What is expected - The range to reproduce runs from the line containing "Compound, Space group, Case, Theory, Remark, Energy" through the last line of the listing below; give exactly those lines and no others.

Listed records -
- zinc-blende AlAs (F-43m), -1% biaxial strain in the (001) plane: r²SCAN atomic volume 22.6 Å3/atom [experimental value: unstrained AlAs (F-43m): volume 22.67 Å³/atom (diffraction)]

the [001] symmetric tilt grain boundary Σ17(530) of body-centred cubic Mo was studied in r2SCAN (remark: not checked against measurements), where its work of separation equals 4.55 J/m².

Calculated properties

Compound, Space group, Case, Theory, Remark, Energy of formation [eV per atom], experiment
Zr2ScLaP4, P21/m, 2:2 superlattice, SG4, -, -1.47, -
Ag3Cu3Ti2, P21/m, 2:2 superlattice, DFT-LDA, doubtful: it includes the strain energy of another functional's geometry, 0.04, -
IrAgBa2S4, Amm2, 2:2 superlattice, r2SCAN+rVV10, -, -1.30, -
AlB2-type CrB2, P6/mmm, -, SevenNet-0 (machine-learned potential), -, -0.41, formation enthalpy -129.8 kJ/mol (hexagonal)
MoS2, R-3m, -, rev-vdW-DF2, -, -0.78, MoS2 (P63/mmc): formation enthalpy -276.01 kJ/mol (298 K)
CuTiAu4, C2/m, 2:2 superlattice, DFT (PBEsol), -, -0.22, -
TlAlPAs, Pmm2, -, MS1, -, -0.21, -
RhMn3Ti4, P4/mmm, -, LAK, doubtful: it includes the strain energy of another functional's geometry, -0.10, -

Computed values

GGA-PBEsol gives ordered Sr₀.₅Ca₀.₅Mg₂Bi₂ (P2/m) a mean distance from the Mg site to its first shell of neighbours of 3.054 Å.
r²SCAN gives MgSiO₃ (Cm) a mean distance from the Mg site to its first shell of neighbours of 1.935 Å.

Written response -
Compound, Space group, Case, Theory, Remark, Energy of formation [eV per atom], experiment
Zr2ScLaP4, P21/m, 2:2 superlattice, SG4, -, -1.47, -
Ag3Cu3Ti2, P21/m, 2:2 superlattice, DFT-LDA, doubtful: it includes the strain energy of another functional's geometry, 0.04, -
IrAgBa2S4, Amm2, 2:2 superlattice, r2SCAN+rVV10, -, -1.30, -
AlB2-type CrB2, P6/mmm, -, SevenNet-0 (machine-learned potential), -, -0.41, formation enthalpy -129.8 kJ/mol (hexagonal)
MoS2, R-3m, -, rev-vdW-DF2, -, -0.78, MoS2 (P63/mmc): formation enthalpy -276.01 kJ/mol (298 K)
CuTiAu4, C2/m, 2:2 superlattice, DFT (PBEsol), -, -0.22, -
TlAlPAs, Pmm2, -, MS1, -, -0.21, -
RhMn3Ti4, P4/mmm, -, LAK, doubtful: it includes the strain energy of another functional's geometry, -0.10, -

Computed values

GGA-PBEsol gives ordered Sr₀.₅Ca₀.₅Mg₂Bi₂ (P2/m) a mean distance from the Mg site to its first shell of neighbours of 3.054 Å.
r²SCAN gives MgSiO₃ (Cm) a mean distance from the Mg site to its first shell of neighbours of 1.935 Å.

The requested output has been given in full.